-- Document passage --
-- -- --
Did Walter miss a trick?
The number of potential investors who looked at acquiring Rangers is not public information. The early advantage held by Paul Murray and the Blue Knights was frittered away. Others came and left for various reasons, most notably Bill Ng citing frustration with the process.
Selling a business after a company has become insolvent represents the trickiest balancing act of all advisory tasks, the more so where every action in the drama is subject to public scrutiny and the most significant stakeholder – the fans - has attachment rather than ownership. Throw in a hostile and sensationalist press and it becomes almost impossible.
At the last minute, or actually after the last minute, Walter Smith, fronting a consortium including Jim McColl, emerged as a seriously-intended bidder. Did Walter miss a trick in the timing of the expression of interest?
Duff and Phelps did not co-ordinate a brilliant selling campaign. Others may have acted differently. In particular:
- A firm timetable, taking account of insolvency reporting obligations, CVA timetable and requirements of authorities for completion of formalities would have been set and adhered to under simple threat of heading for liquidation if not met by anyone.
- The Whyte share issue would have been tackled on day 1.
- The Ticketus agreement would have been torn up on day 1.
- A pro-forma offer letter stating CVA or liquidation preference, supported by pro-forma proof of funds would have been circulated for completion.
- Football authorities and tax authorities would have been pro-actively engaged so all potential purchasers were working to the same basis.
Maybe they did all that. Who knows? It doesn’t look like they did.
Green was able to come late to the party as frontman for Zeus after all other interests had departed, underbid or failed to get their act together. Green cleverly built in the condition that if the CVA failed the sale of assets from Administration to his newco vehicle was binding. Equally, HMRC were clever enough to insert a “liquidator” clause. This was not known publicly until a very late stage due to late publication of minutes of the “creditors meeting by correspondence”. No Creditors Committee was elected at that meeting, so far as I can see.
-- -- --
In the article above on the sale of Rangers, what reason did Bill Ng cite when he left?

-- Given information --
-- -- --
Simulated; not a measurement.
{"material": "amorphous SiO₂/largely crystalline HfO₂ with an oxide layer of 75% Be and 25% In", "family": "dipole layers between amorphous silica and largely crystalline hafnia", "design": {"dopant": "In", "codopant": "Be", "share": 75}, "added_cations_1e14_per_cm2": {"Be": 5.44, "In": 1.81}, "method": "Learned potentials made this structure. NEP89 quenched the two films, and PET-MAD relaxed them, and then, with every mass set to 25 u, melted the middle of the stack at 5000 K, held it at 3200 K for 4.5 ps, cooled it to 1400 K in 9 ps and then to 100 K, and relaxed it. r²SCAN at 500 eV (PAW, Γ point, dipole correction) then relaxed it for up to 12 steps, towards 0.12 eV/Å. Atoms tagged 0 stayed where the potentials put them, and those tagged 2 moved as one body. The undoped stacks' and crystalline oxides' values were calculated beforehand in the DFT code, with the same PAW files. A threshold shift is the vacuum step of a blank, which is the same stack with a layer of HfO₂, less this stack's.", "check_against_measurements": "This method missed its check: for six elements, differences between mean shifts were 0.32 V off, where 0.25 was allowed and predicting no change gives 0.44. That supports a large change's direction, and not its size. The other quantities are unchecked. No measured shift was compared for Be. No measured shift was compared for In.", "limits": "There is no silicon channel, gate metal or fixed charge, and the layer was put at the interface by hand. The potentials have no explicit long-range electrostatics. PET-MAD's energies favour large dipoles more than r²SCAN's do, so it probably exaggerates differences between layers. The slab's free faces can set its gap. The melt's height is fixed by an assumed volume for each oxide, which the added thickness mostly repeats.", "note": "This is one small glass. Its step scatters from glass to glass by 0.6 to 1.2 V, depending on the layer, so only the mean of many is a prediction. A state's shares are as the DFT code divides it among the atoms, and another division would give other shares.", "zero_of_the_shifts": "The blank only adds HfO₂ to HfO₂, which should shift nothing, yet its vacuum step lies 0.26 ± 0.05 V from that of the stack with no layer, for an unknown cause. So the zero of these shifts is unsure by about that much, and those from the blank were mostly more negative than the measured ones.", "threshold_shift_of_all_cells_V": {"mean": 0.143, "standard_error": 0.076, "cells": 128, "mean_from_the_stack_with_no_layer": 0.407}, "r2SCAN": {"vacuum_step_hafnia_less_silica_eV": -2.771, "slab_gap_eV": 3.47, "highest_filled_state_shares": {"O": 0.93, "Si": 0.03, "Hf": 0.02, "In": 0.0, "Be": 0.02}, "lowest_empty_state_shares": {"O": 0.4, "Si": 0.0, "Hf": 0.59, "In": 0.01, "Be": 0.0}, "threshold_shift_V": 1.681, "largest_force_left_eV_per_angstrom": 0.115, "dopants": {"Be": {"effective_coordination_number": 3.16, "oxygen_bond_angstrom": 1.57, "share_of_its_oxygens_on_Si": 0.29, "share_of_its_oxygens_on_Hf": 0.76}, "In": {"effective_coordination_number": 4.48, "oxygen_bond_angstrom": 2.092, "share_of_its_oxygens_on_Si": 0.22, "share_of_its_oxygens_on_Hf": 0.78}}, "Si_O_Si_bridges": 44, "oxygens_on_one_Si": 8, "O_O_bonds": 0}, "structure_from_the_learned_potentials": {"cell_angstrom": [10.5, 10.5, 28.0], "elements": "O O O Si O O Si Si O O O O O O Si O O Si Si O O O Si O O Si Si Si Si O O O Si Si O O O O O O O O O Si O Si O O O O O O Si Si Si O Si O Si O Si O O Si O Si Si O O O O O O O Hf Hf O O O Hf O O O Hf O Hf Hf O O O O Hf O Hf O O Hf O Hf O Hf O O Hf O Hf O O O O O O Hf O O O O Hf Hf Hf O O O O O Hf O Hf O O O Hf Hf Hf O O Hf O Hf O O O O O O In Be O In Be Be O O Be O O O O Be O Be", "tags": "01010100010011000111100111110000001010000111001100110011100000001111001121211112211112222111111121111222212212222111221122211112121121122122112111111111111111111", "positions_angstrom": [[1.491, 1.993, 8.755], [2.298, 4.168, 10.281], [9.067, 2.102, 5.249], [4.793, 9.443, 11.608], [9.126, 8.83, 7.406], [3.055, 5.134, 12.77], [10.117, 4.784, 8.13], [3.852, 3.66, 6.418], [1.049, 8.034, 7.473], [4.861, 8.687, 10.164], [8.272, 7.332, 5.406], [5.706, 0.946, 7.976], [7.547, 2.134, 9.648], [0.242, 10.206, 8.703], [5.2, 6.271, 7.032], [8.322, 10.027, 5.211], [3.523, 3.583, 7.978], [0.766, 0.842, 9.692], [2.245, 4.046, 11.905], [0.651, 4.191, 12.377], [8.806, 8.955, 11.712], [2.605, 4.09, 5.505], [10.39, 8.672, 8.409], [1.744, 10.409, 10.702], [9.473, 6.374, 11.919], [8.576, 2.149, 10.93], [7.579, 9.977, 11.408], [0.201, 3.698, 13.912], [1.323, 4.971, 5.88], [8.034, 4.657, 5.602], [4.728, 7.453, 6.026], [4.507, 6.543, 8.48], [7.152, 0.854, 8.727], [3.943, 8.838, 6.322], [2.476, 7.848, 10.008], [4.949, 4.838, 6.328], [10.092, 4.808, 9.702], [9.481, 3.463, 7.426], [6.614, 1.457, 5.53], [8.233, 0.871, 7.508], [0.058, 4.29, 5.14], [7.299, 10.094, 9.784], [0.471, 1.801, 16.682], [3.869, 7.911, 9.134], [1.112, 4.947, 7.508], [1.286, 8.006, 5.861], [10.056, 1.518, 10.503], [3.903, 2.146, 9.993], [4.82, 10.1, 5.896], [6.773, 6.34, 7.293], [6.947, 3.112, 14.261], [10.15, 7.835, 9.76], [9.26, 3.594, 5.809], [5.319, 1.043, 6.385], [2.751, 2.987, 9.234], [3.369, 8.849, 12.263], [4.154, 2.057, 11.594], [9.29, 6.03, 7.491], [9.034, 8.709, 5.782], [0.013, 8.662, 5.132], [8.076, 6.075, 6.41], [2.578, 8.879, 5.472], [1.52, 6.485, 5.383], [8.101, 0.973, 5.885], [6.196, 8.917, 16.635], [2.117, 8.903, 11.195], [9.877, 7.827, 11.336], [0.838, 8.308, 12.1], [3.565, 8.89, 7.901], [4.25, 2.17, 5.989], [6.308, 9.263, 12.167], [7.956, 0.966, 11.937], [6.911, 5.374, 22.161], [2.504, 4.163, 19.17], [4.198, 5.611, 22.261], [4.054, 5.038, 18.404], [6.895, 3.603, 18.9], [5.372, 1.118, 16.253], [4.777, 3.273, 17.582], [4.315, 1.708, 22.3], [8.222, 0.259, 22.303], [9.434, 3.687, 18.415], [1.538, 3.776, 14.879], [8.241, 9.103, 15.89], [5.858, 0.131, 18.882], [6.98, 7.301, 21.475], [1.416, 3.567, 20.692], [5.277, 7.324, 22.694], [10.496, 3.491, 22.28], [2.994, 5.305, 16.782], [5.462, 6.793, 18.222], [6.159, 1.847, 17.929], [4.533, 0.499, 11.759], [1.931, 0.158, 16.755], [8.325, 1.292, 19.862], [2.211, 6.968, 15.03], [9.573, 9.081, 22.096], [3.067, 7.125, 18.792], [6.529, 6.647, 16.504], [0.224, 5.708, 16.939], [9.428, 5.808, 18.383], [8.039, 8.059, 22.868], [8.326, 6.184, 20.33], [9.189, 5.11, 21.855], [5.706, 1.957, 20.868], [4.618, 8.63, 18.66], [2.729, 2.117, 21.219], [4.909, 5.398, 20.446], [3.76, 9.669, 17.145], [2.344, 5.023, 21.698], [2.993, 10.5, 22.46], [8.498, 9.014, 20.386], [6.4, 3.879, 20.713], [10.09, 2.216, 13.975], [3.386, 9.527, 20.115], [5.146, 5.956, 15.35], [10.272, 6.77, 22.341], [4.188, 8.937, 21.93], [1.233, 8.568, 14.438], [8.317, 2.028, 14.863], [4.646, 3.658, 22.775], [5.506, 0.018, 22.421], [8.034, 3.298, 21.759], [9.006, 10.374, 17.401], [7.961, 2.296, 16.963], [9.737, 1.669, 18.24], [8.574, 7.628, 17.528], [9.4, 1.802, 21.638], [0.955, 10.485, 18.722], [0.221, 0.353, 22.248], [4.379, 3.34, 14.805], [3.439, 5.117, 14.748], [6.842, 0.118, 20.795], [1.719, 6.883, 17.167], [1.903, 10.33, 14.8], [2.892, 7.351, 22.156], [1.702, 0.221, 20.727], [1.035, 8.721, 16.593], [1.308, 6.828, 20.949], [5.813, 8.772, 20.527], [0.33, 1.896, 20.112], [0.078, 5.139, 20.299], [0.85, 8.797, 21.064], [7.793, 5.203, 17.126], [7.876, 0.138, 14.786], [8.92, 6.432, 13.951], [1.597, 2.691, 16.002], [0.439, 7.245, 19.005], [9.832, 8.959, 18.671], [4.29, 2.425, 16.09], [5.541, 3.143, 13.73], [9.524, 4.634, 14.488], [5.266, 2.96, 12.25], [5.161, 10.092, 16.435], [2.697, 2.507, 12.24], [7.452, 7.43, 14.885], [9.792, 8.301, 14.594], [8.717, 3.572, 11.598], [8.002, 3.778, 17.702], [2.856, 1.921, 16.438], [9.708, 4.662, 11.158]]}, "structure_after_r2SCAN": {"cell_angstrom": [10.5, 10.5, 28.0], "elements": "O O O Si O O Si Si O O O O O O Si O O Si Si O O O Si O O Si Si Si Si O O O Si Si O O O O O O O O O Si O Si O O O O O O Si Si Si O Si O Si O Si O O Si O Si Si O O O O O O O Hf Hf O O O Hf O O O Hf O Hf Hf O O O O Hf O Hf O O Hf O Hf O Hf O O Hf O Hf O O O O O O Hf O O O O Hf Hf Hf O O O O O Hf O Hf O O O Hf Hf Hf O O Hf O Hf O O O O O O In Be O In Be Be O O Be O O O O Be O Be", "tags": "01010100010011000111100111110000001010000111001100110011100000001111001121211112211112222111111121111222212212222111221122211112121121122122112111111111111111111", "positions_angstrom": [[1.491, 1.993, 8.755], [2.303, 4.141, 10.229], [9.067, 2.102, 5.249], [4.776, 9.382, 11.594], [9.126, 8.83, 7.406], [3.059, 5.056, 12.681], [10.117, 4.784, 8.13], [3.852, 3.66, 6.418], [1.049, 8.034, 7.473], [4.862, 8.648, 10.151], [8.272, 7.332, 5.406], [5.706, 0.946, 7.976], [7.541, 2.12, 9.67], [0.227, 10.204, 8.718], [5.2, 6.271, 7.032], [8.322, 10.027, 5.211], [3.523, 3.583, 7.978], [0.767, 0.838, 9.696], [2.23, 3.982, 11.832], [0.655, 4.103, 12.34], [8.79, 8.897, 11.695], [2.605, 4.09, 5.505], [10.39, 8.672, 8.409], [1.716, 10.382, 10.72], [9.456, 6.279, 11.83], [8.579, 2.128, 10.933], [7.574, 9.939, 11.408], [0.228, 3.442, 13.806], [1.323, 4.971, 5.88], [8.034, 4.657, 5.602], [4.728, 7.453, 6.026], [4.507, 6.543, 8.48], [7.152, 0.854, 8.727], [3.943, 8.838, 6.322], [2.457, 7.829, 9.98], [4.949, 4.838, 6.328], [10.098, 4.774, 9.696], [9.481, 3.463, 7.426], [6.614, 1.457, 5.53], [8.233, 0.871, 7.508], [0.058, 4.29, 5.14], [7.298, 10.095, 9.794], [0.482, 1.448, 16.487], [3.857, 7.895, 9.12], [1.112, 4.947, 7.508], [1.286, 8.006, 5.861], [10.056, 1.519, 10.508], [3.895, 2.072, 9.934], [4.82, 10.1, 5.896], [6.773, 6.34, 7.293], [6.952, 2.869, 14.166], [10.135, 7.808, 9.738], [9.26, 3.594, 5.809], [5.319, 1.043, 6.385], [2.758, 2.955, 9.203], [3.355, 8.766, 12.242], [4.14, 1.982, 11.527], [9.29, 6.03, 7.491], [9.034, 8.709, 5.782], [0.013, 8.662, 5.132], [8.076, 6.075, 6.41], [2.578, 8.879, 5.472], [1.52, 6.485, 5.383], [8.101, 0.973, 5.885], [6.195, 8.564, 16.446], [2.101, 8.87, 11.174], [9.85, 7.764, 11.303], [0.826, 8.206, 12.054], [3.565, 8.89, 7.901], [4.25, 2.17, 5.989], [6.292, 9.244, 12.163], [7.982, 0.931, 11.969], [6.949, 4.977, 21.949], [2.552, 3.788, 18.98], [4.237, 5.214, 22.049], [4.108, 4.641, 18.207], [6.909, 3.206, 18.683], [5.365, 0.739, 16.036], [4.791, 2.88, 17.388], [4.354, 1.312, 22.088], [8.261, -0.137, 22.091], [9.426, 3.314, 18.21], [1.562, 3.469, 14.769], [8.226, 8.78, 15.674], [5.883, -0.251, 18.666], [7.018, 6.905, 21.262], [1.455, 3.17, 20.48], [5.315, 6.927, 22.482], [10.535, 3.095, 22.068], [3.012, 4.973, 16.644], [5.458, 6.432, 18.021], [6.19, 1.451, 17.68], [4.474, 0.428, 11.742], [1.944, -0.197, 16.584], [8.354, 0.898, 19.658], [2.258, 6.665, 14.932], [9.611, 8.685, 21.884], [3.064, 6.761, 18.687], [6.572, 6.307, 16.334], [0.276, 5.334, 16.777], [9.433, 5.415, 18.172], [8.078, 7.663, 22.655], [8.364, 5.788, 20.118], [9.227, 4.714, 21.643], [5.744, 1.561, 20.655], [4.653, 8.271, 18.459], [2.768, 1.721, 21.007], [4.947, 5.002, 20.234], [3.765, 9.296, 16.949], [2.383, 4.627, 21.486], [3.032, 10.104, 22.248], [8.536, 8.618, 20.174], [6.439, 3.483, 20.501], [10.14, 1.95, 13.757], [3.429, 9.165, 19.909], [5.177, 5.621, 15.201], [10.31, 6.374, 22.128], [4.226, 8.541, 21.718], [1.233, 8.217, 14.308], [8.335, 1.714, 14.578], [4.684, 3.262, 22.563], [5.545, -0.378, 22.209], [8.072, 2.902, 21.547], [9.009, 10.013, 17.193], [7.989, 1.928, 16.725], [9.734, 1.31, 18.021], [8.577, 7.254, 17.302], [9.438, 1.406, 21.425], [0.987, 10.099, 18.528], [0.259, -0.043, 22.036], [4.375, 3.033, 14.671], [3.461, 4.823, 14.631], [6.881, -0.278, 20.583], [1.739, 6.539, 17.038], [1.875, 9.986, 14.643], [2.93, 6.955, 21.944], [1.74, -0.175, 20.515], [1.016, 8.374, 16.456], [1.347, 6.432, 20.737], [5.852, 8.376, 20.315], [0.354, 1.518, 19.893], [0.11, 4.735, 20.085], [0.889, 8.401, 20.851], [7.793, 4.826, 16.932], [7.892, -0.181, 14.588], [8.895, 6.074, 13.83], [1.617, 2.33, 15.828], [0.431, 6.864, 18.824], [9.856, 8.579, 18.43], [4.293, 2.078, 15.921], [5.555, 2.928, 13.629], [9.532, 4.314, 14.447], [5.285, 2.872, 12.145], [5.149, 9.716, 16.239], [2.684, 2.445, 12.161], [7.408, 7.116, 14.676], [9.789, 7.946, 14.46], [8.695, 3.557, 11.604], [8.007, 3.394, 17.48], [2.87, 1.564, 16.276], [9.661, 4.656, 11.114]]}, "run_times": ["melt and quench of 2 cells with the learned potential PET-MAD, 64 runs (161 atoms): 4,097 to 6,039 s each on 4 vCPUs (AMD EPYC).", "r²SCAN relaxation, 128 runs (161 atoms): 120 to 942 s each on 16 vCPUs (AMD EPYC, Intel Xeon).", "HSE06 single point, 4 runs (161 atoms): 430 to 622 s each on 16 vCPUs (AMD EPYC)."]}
-- -- --
-- Result of this task --
Frustration with the process.